Holocaust Memorial Day: On the run from the Nazis
- Published
Judy Wertheimer has had to live with the legacy of the Holocaust all her life, even though she was born long after it happened. On Holocaust Memorial Day, she tells the story of her mother Helen Taichner, a Polish Jew, who spent years alone and in hiding from the Nazis.
As a child, most of Judy's friends went to the seaside for their holidays. But for her, as the daughter of a Holocaust survivor, summer breaks involved trips to find out what happened to her relatives in the Nazi war camps.
Her mother, Helen Taichner, spent years evading capture by the Nazis in Poland - hiding anywhere she could find including in a toilet and coal cellar.
She told the BBC: "Nowadays children are taken to Disney in Paris as a trip to entertain them, but I was taken to Terezin to look for a family that may have died."
Judy's childhood was punctuated by the "burden" of hearing stories about the Holocaust and the relatives she had lost.
Her mother spent the first part of the war with her first husband and their young child, fleeing from town to town. Malnourished, she was unable to feed her baby, who died in around 1939 when Helen was 25.
In 1943, the couple decided to separate to maximise their chances of survival. It is not clear what happened to him after that but they never saw each other again. He died during the war.
Later that year, when she was 29, Helen stayed with a family who gave her a missal and taught her how to behave in a church and how to pray.
"She was pretending to be a Catholic," Judy said. "If anybody stopped her, she knew the blessings, she knew the prayers."
Helen slept under trees and in churchyards until she met a maid who offered to shelter her in the house where she worked - a building divided into apartments.
The maid allowed Helen to sleep in one of the toilets without her employer's permission.
Judy said: "Anybody who looked after a Jew was putting themselves in a very great danger. These people were putting their lives on the line to save my mother. If they had been caught, they would have been killed."
But that was not the end of the struggles for Helen. She hid for five months in a coal cellar, where she survived mainly on bread and water.

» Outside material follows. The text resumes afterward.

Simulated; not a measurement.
{"formula": "TiPt4Zn3", "space_group": "Pmma", "property": "plasma frequency and Fermi velocity", "method": {"name": "r²SCAN", "program": "The DFT code and BoltzTraP2 26.3.1", "known_error": "In our tests on 28 metals, its plasma frequencies missed the measured ones by 13% in the median and were mostly too high, most of all in the magnets Fe and FeSn, at 1.7 and 2.6 times the measured."}, "notes": ["BoltzTraP2 interpolated the bands from 405 irreducible k-points. The sums over the Fermi surface are at 300 K, without spin–orbit coupling. The plasma frequency is Drude's, unscreened. All electrons are taken to have one mean free path λ, which isn't calculated. Correlations that make electrons heavier are left out."], "values": {"plasma_frequency_eV": 4.02, "rms_fermi_velocity_1e5_m_per_s": 5.75, "resistivity_times_mean_free_path_1e-16_ohm_m2": 18.4, "lowest_plasma_frequency_eV": 3.55, "highest_plasma_frequency_eV": 4.3, "resistivity_times_mean_free_path_along_best_axis_1e-16_ohm_m2": 15.6, "resistivity_times_mean_free_path_along_worst_axis_1e-16_ohm_m2": 25.7}, "structure": {"cell": {"a": 8.975, "b": 5.642, "c": 4.582}, "sites": [["Ti", "2a", 0, 0, 0], ["Pt", "4h", 0, 0.252, 0.5], ["Pt", "4k", 0.25, 0.253, 0.0933], ["Zn", "2b", 0, 0.5, 0], ["Zn", "2e", 0.25, 0, 0.5919], ["Zn", "2f", 0.25, 0.5, 0.5934]], "relaxed_in": "r²SCAN", "starting_structure": "a calculated one from the Alexandria database"}, "ground_state": {"method": "r²SCAN", "program": "dft", "energy_above_hull_meV_per_atom": 12, "magnetic_order": "none"}, "notes_on_the_results": {"notes": ["The plasma frequency is 4.30 eV along c, 4.18 along a and 3.55 along b, with a root mean square of 4.02. On their own k-mesh, these sums have 0.27 states per eV and atom at the Fermi level.", "The resistivity times λ is 15.6 × 10⁻¹⁶ Ω m² along c, 16.7 along a and 25.7 along b, with a harmonic mean of 18.4."]}, "run_times": {"this_property": ["r²SCAN single point with band energies, 5 runs (16 atoms, 180 k-points): from 10 s (bands at 69 k-points) to 29 s (bands at 320 k-points) on 16 vCPUs (AMD EPYC), summing to 1.8 min.", "BoltzTraP2, band interpolation and Boltzmann transport, 3 runs (16 atoms, 6 bands): from 5 s (69 irreducible k-points) to 6 s (165 irreducible k-points) on 4 vCPUs (Intel Xeon), summing to 16 s.", "Together these used 29 vCPU-minutes."]}}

Soon after the war ended, Helen moved to Manchester to live with relatives, she had holidayed in the city before the war and wanted to start a new life.
She remarried and a few years later gave birth to her daughter.
Judy, who lives in Cheadle Hulme, Greater Manchester, said the Holocaust has cast a long shadow over her life but she is determined the same should not happen to her family.
"I can't pass it on to my children," she said of the family history. "It wouldn't be fair. They have to know but they mustn't feel the burden."
Helen died in 1993 and Judy has now decided to donate some of her mother's possessions to the Manchester Jewish Museum, where they will be permanently stored and passed on to future generations.
It is a part of the museum's appeal which aims to "find those treasures" that could tell the stories of Jewish people in Manchester.
Alex Cropper, curator at the Manchester Jewish Museum, said: "The appeal is really about going out to the community and finding out if there is anything in people's attics and backrooms that could be in our galleries in the future."
She added Helen's story was "really special" and the museum would be privileged to store some of her belongings.
"The items are incredible. Helen's story is not the survival story many people think about. She is not in a camp. She is not in a ghetto.
"She is by herself and she really relies on other people to help her hide throughout the war. It is an incredible story."
The donated items include a sock Helen wore while in hiding, a dress she wore on trips out of the cellar, a missal she used to disguise herself as a Christian and wooden shoe stretches hollowed out to hide gold.
Judy is concerned people do not know enough about the Holocaust and there are many "non-believers who say it never happened".
"One of the main reasons to give my mother's things to the museum is so that it can be there as a permanent record and people can go in and actually see it," she said.
"The bottom line is this should not happen again. Nobody should rise up and try to take over people and just kill them for the sake of their religion."